Check your understanding:
(a) Answer these questions about the metadata schemas post, using only what it states:
(i) What other terms does it give for metadata elements?
(ii) As what are metadata elements that contain controlled vocabularies often implemented?
(iii) What does a custom metadata schema specify?
(b) Decide whether each statement agrees with the metadata schemas post, and answer yes or no with the deciding words of the post:
(i) Metadata elements that contain controlled vocabularies must be implemented as facets.
(ii) Creation Date is named as a metadata element for non-taxonomy values.
(iii) The consulting projects involve designing only taxonomies.
---------- Document section ----------
The Accidental Taxonomist: October 2025

Friday, October 31, 2025

Types of Metadata Schemas

Taxonomies or sets of controlled vocabularies are typically implemented as values for various metadata elements (also called metadata properties or fields). Metadata elements that contain controlled vocabularies could be Topic, Activity, Location, Organization Name, People/Role Type, Document Type, Content Language, etc. These are often implemented as facets in faceted search, although they do not have to be. There may be additional metadata elements for non-taxonomy values, such as Document Title, Image Caption, Creator/Author, Creation Date, Rights Status, etc. In addition to designing taxonomies, in my consulting projects I often also design such broader metadata schemas.

Custom Metadata Schemas

A custom (use case-specific) metadata schema specifies which metadata elements to include for different purposes. These include content tagging and management, content workflow management, end-user search filters, or merely displayed on content records for identification.
---------- Excerpted records ----------
Relaxed structures: P42/mnm SnO2(101) on P21212 As2SO6(001)

2 cells of SnO2(101) on 1 of As2SO6(001), with [010] along [100]; the film is strained by +0.1% and −2.9% in the plane and +1.2% along its normal. The learned potential PET-MAD placed the film on the substrate, for up to three pairs of terminations. DFT then relaxed up to 6 Å on each side of the interface, with the rest of the substrate held and the rest of the film rigid, and the same atoms of each slab alone.

The interface (16 As, 104 O, 8 S and 28 Sn atoms), relaxed in r2SCAN+rVV10:
156
Lattice="4.6138 0 0 0 11.4766 0 0 0 50.4" pbc="T T F"
O 2.846 4.641 6.747
O 1.692 6.801 6.74
As 3.345 2.289 7.534
S 2.292 5.737 7.497
As 1.267 9.22 7.533
O 0.397 2.791 7.798
O 4.209 8.739 7.795
O 3.558 0.543 8.355
O 3.41 6.267 8.408
O 1.085 10.937 8.385
O 1.244 5.235 8.504
O 2.7 2.986 9.045
O 1.915 8.481 9.022
S 0.002 0.009 9.314
As 1.04 3.545 9.31
As 3.581 7.932 9.285
O 0.572 1.081 10.105
O 4.017 10.431 10.1
O 2.887 4.669 11.413
O 1.727 6.805 11.409
S 2.307 5.738 12.19
As 3.384 2.21 12.257
As 1.23 9.267 12.257
O 0.434 2.746 12.536
O 4.18 8.73 12.536
O 1.231 5.212 13.128
O 3.383 6.265 13.128
O 3.538 0.527 13.156
O 1.076 10.95 13.156
O 2.741 2.992 13.749
O 1.873 8.485 13.749
As 1.077 3.529 14.028
As 3.537 7.948 14.028
S 0 0 14.094
O 0.577 1.068 14.874
O 4.036 10.409 14.874
O 2.884 4.671 16.076
O 1.729 6.806 16.076
As 3.384 2.21 16.922
S 2.307 5.738 16.855
As 1.23 9.267 16.922
O 0.434 2.746 17.2
O 4.18 8.73 17.2
O 3.538 0.527 17.821
O 1.231 5.212 17.793
O 3.383 6.265 17.793
O 1.076 10.95 17.821
O 2.741 2.992 18.413
O 1.873 8.485 18.413
As 1.077 3.529 18.692
As 3.537 7.948 18.692
S 0 0 18.759
O 0.573 1.078 19.537
O 4.031 10.405 19.534
O 2.284 6.294 20.459
O 2.951 4.069 21.161
S 2.206 5.354 21.533
O 0.859 5.024 21.942
As 0.702 9.153 22.044
As 2.827 2.407 22.165
O 3.718 8.399 22.154
O 2.791 11.14 22.697
O 4.484 2.405 22.771
O 2.999 5.829 22.772
O 1.381 7.905 23.122
O 0.38 10.461 23.432
As 3.038 7.519 23.57
O 2.182 3.181 23.668
S 3.594 10.885 23.858
As 0.471 3.651 23.961
O 3.703 0.626 24.683
O 3.086 9.739 24.683
O 0.671 2.778 25.703
O 1.363 5.535 25.742
O 0.852 8.382 25.794
O 1.385 11.383 25.958
Sn 4.542 1.004 26.6
Sn 2.107 9.695 26.626
Sn 2.091 3.984 26.718
Sn 0.102 6.842 26.7
O 3.061 2.272 27.343
O 3.669 5.12 27.394
O 3.143 7.972 27.423
O 3.608 10.837 27.482
O 0.736 0.981 28.532
O 1.295 3.765 28.537
O 0.879 6.592 28.545
O 1.3 9.487 28.523
Sn 2.224 2.092 29.307
Sn 4.5 4.992 29.336
Sn 2.257 7.881 29.317
Sn 4.529 10.736 29.311
O 3.134 0.48 30.16
O 3.586 3.352 30.15
O 3.151 6.231 30.164
O 3.611 9.106 30.172
O 1.281 1.982 31.158
O 0.859 4.853 31.158
O 1.281 7.721 31.158
O 0.859 10.592 31.158
Sn 2.224 0.363 32.008
Sn 4.531 3.232 32.008
Sn 2.224 6.101 32.008
Sn 4.531 8.97 32.008
O 3.588 1.61 32.857
O 3.165 4.477 32.857
O 3.588 7.349 32.857
O 3.165 10.216 32.857
O 1.281 0.188 33.847
O 0.859 3.059 33.847
O 1.281 5.926 33.847
O 0.859 8.798 33.847
Sn 4.531 1.438 34.697
Sn 2.224 4.307 34.697
Sn 4.531 7.176 34.697
Sn 2.224 10.045 34.697
O 3.165 2.683 35.546
O 3.588 5.555 35.546
O 3.165 8.421 35.546
O 3.588 11.293 35.546
O 0.859 1.265 36.536
O 1.281 4.133 36.536
O 0.859 7.004 36.536
O 1.281 9.871 36.536
Sn 2.224 2.513 37.386
Sn 4.531 5.382 37.386
Sn 2.224 8.251 37.386
Sn 4.531 11.12 37.386
O 3.165 0.889 38.235
O 3.588 3.761 38.235
O 3.165 6.628 38.235
O 3.588 9.499 38.235
O 1.292 2.375 39.224
O 0.847 5.245 39.224
O 1.292 8.113 39.224
O 0.847 10.983 39.224
Sn 2.193 0.75 40.078
Sn 4.562 3.62 40.079
Sn 2.193 6.489 40.078
Sn 4.562 9.359 40.079
O 3.612 1.976 40.841
O 3.142 4.844 40.84
O 3.612 7.714 40.841
O 3.142 10.582 40.84
O 1.328 0.607 41.992
O 0.812 3.479 41.993
O 1.328 6.345 41.992
O 0.812 9.217 41.993
Sn 4.353 1.774 42.727
Sn 2.404 4.643 42.726
Sn 4.353 7.513 42.727
Sn 2.404 10.381 42.726
O 3.68 0.15 43.629
O 3.073 3.018 43.626
O 3.68 5.889 43.629
O 3.073 8.756 43.626

The strained slab of P42/mnm SnO2(101) alone (56 O and 28 Sn atoms), relaxed in r2SCAN+rVV10:
84
Lattice="4.6138 0 0 0 11.4766 0 0 0 32" pbc="T T F"
O 0.785 2.697 7.079
O 1.388 5.566 7.079
O 0.785 8.435 7.08
O 1.388 11.305 7.079
Sn 0.111 1.074 7.974
Sn 2.062 3.943 7.975
Sn 0.111 6.812 7.975
Sn 2.062 9.681 7.975
O 3.133 2.24 8.705
O 3.656 5.107 8.704
O 3.131 7.978 8.704
O 3.655 10.847 8.705
O 0.851 0.882 9.853
O 1.323 3.752 9.853
O 0.851 6.621 9.853
O 1.324 9.49 9.853
Sn 2.271 2.104 10.622
Sn 4.517 4.973 10.622
Sn 2.271 7.842 10.622
Sn 4.518 10.711 10.621
O 3.17 0.475 11.47
O 3.618 3.344 11.47
O 3.17 6.213 11.47
O 3.618 9.082 11.47
O 1.298 1.963 12.462
O 0.876 4.834 12.461
O 1.298 7.701 12.462
O 0.876 10.572 12.461
Sn 2.241 0.343 13.312
Sn 4.548 3.212 13.312
Sn 2.241 6.081 13.312
Sn 4.548 8.951 13.312
O 3.605 1.591 14.161
O 3.182 4.458 14.161
O 3.605 7.329 14.161
O 3.182 10.196 14.161
O 1.298 0.169 15.15
O 0.876 3.04 15.15
O 1.298 5.907 15.15
O 0.876 8.778 15.15
Sn 4.548 1.418 16
Sn 2.241 4.287 16.001
Sn 4.548 7.157 16
Sn 2.241 10.026 16.001
O 3.182 2.664 16.849
O 3.605 5.535 16.85
O 3.182 8.402 16.849
O 3.605 11.273 16.85
O 0.876 1.246 17.839
O 1.298 4.113 17.839
O 0.876 6.984 17.839
O 1.298 9.851 17.839
Sn 2.241 2.493 18.689
Sn 4.548 5.363 18.689
Sn 2.241 8.232 18.689
Sn 4.548 11.101 18.689
O 3.182 0.87 19.538
O 3.605 3.741 19.539
O 3.182 6.608 19.538
O 3.605 9.479 19.539
O 1.309 2.355 20.528
O 0.864 5.226 20.528
O 1.309 8.094 20.528
O 0.864 10.964 20.528
Sn 2.21 0.731 21.382
Sn 4.579 3.601 21.382
Sn 2.21 6.469 21.382
Sn 4.579 9.339 21.382
O 3.629 1.956 22.145
O 3.159 4.824 22.144
O 3.629 7.694 22.145
O 3.159 10.563 22.144
O 1.346 0.587 23.296
O 0.829 3.459 23.297
O 1.346 6.326 23.296
O 0.829 9.197 23.297
Sn 4.37 1.755 24.03
Sn 2.422 4.623 24.029
Sn 4.37 7.493 24.03
Sn 2.422 10.362 24.029
O 3.697 0.131 24.932
O 3.09 2.998 24.93
O 3.697 5.869 24.932
O 3.09 8.736 24.93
----------
List of solutions:
(a)
(i) Metadata properties or fields.
(ii) As facets in faceted search.
(iii) Which metadata elements to include for different purposes.

(b)
(i) No: "although they do not have to be."
(ii) Yes: "There may be additional metadata elements for non-taxonomy values, such as Document Title, Image Caption, Creator/Author, Creation Date, Rights Status, etc."
(iii) No: "In addition to designing taxonomies, in my consulting projects I often also design such broader metadata schemas."